Eventually, at the end of 2022, I pulled together all the seasonal forecast initializations to get a sense of the forecast performance across the year.

What are we going to see

The GloFAS seasonal forecasts are initializated every beginning of the month, and they provide a 6-month long daily ensembles forecast of river discharge for the entire World (up to a certain latitude).

They may provide valuable information (but check the skill of the forecast at your location) into the upcoming season.

I am going to plot 12 seasonal forecasts (12 in total, from January to December 2022), add the 2022 river discharge (water balance) and I am going to overlay some climatological statistics (min, mean, max) for context. This should tell us whether the forecasting system was in agreement with the ‘actual’ discharge (big disclaimer: it is actually discharge from reanalysis).

First of all, let’s choose the location for this exercise: Pontelagoscuro is one of the most downstream river station on the Po river (Agenzia Po), and a good choice to get an overall picture of the Po river flow.

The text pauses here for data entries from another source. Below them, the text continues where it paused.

Simulation summary

GGA-PBEsol predicts that a (100) film of Tl3Na2Br5 (approximately 13 Å thick, indexed in the ordered unit cell, with In on the outermost Tl sites) has a mean NN distance of 2.952 Å, a height difference Δz between the highest and lowest atoms of 11.28 Å and a nearest-neighbour distance from a substitution site to the rest of the slab of 2.944 Å.
rev-vdW-DF2 predicts that Mo4S7Se (P3m1, #156) has a computed largest eigenvalue gap in the neighborhood of the Fermi level of 0.704 eV and a computed electronic gap between occupied and empty levels of 0.704 eV.
HSE gives the (110) surface of TaNb3Ru4 (P4/mmm) (10.7 Å film) a D(E) averaged from about 0.2 eV below to about 0.2 eV above EF of 0.674 states/eV per atom.
HSE predicts that a Fe_{Pt} center (site 3 of 5) in CuPt12Rh3 (P4/mmm, #123) (8.33% Fe substitution) (remark: doubtful: the cells may be in different spin or electronic states, so their differences needn't come from the stated change) has a D(E) averaged from about 0.4 eV below to about 0.4 eV above EF of 0.633 states/eV per atom, a spin polarisation near the Fermi level of -3.41 % and a net spin magnetization integrated over the cell of 5.202 μ_B.
HSE gives ZnPt5Mn2(100) surface (Pbam, #55) (8.1 Å slab) a D(E) averaged from about 0.2 eV below to about 0.2 eV above EF of 0.342 states/eV per atom, a spin polarisation near the Fermi level of -24.53 % and a maximum local spin moment of 4.487 μ_B.
MS-B86bl gives a (100) film of TiWTa2C4 (~9 Å thick) a work function Φ of 3.47 eV.
sX-LDA gives the (11-20) surface of SrPb2Te3 (P-3m1) (11.5 Å film) an ionization potential (IP) of 4.74 eV.
WC gives AlAuS2(101) surface (P4_2/m, #84) (4.2 Å slab) a conduction band minimum below the vacuum level of 3.67 eV.
HSE gives a Cl_{F} center (2-fold site) in AlKRbF5 (Pmmm, #47) (1 of 20 replaced) an a of 3.990 Å, a cell length b of 6.034 Å, a c of 6.353 Å, a doped-site bond distance d_avg, averaged over the 2 nearest neighbours of 2.412 Å and a ΔV_atom/V_atom of 8.970 %.
HISS predicts that Ga4GeSb2Te(100) surface (I-42m, #121) (12.1 Å slab) (remark: doubtful: it includes the strain energy of another functional's geometry) has a surface energy γ of 0.88 J m-2.
PET-OMat-S (machine-learned potential) gives MnAgAl2 (P4/mmm) a single-crystal elastic constant C44 of 50.65 GPa, a Voigt-Reuss-Hill Poisson ratio ν_VRH of 0.275, an isotropic aggregate VP of 5.538 km s⁻¹, a polycrystalline transverse sound velocity of 3.083 km s⁻¹ and an elastic-constant Debye temperature TD of 416.1 K.
GGA-PBEsol predicts that Ni3Co(100) surface (Imm2, #44) (7.3 Å slab) has a magnetic moment of 0.96 Bohr magnetons per atom.
GGA-PBEsol gives IrV11 (Immm, #71) a formation energy of -0.19 eV atom⁻¹.
HSE predicts that a neutral Mg-on-In antisite (8-fold site) in Mg2RhIn3 (Pmma) (24-atom cell) has a D(E) averaged from about 0.4 eV below to about 0.4 eV above EF of 0.314 states/eV per atom.
HSE predicts that Cd5STe4(010) surface (Cm, #8) (9.0 Å slab) has a surface energy γ of 0.23 J m-2.
HSE12 predicts that AlGa2Pd4Sc(10-10) surface (R-3m, #166) (6.3 Å slab) (remark: doubtful: it includes the strain energy of another functional's geometry) has a surface energy γ of 1.44 J m-2.
r²SCAN predicts that an As_{Si} center (next to 6 Pt and 3 Ti) in Pt4Ti3Si4 (C2/m, #12) (1 of 12 replaced) has a D(E) averaged from about 0.4 eV below to about 0.4 eV above EF of 0.489 states/eV per atom.
GGA-PBEsol gives a (100) film of GaIr2Ta (thickness ≈ 8 Å, indexed as {110} in the underlying tetragonal cell, In substituted for the outermost Ga) (remark: doubtful) a D(E) averaged from about 0.2 eV below to about 0.2 eV above EF of 0.613 states/eV per atom.
r²SCAN gives GaY2Si2(100) surface (Immm, #71) (4.0 Å slab) a surface energy γ of 1.25 J m-2.
rVV10 predicts that Co3U2Si(10-10) surface (P6_3/mmc, #194) (13.1 Å slab) has a D(E) averaged from about 0.2 eV below to about 0.2 eV above EF of 1.602 states/eV per atom, a spin polarisation near the Fermi level of 8.82 % and a maximum local spin moment of 1.323 μ_B.
r²SCAN gives an Ag_{Au} center in AuV5 (Cmmm, #65) (1 of 4 replaced) a D(E) averaged from about 0.4 eV below to about 0.4 eV above EF of 0.961 states/eV per atom.
HSE gives a (110) film of GaN (about 8 Å thick, with indium in place of the outermost gallium) a work function Φ of 3.97 eV.
r²SCAN gives a Bi_{Ti} center in NiAs-type TiSe (P6_3/mmc, #194) (1 of 18 replaced) a D(E) averaged from about 0.4 eV below to about 0.4 eV above EF of 0.721 states/eV per atom.
r²SCAN gives a Sn_{Zn} center in Al3Ga4ZnCa2 (P-4m2, #115) (1 of 4 replaced) a D(E) averaged from about 0.4 eV below to about 0.4 eV above EF of 0.193 states/eV per atom.
HSE gives YLi2O6I(11-20) surface (R-3, #148) (7.7 Å slab) a conduction band minimum below the vacuum level of 4.63 eV.
GGA-PBEsol predicts that La substituting for Sr in Sr3Ni4Sb4 (I-42m) (1 in 9) has a D(E) averaged from about 0.4 eV below to about 0.4 eV above EF of 0.685 states/eV per atom.
PET-OMat-S (machine-learned potential) predicts that KNa4I5 (Immm) has a volume of 37.2 A^3/atom.
HSE predicts that rock-salt SrPo(001) surface (10.1 Å slab) has a computed min. direct gap of 2.480 eV.
B1WC predicts that Si substituting for Sb in SrCaSb (I4/mmm) (1 in 10) (remark: doubtful) has a computed largest eigenvalue gap in the neighborhood of the Fermi level of 0.467 eV and a computed electronic gap between occupied and empty levels of 0.467 eV.
LDA predicts that Hf substituting for Sc in NiAs-type ScTe (P63/mmc) (1 in 24) (remark: doubtful: it includes the strain energy of another functional's geometry) has a substitution energy E_sub of 1.46 eV.
PET-OMAD-S (machine-learned potential) gives MoHfN2 (P-6m2, #187) a single-crystal elastic constant C44 of 150.1 GPa, a Voigt-Reuss-Hill Poisson ratio ν_VRH of 0.253, an isotropic aggregate VP of 6.622 km s⁻¹, a polycrystalline transverse sound velocity of 3.809 km s⁻¹ and an elastic-constant Debye temperature TD of 572.2 K.
GGA-PBEsol predicts that a Fe_{Ge} center in SnGeO4 (Cmmm, #65) (1 of 8 replaced) has a net spin magnetization integrated over the cell of 2 μ_B and a maximum local spin moment of 1.597 μ_B.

# pontelagoscuro river station
ps = {'name':'pontelagoscuro','lat':44.886111, 'lon':11.604444}

This is the first data retrieval instruction: we are going to need seasonal forecasts for the entire 2022. The arguments of this function are for the most part reflecting the ones from the CDS download form. The notable differences are the temporal filter, the coords and the split_on arguments.

seasonal = cml.load_dataset(
            'cems-glofas-seasonal',
            model='lisflood',
            system_version='operational',
            temporal_filter= '2022 01-12 *',
            leadtime_hour = '24-3600',
            variable="river_discharge_in_the_last_24_hours",
            coords=[ps], 
            split_on=["month"],
            threads= 9
);

We also need the water balance (read: historical discharge)

water_balance = cml.load_dataset(
            'cems-glofas-historical',
            model='lisflood',
            product_type='intermediate',
            system_version='version_3_1',
            temporal_filter= '2022 01-12 *',
            variable="river_discharge_in_the_last_24_hours",
            coords=[ps]
        );

By downloading data from this dataset, you agree to the terms and conditions defined at https://github.com/ecmwf-lab/climetlab_cems_flood/LICENSEIf you do not agree with such terms, do not download the data. 

And finally we need to retrieve a decent amount of data (~20 years), to get the climatology of the river discharge on that location. See how I have increased the threads to speed up the retrieval. In this way you are going to download 21 years concurrently (keep in mind that the CDS is going to limit the number of concurrent requests that can be executed at their end, but still.. this is way faster!).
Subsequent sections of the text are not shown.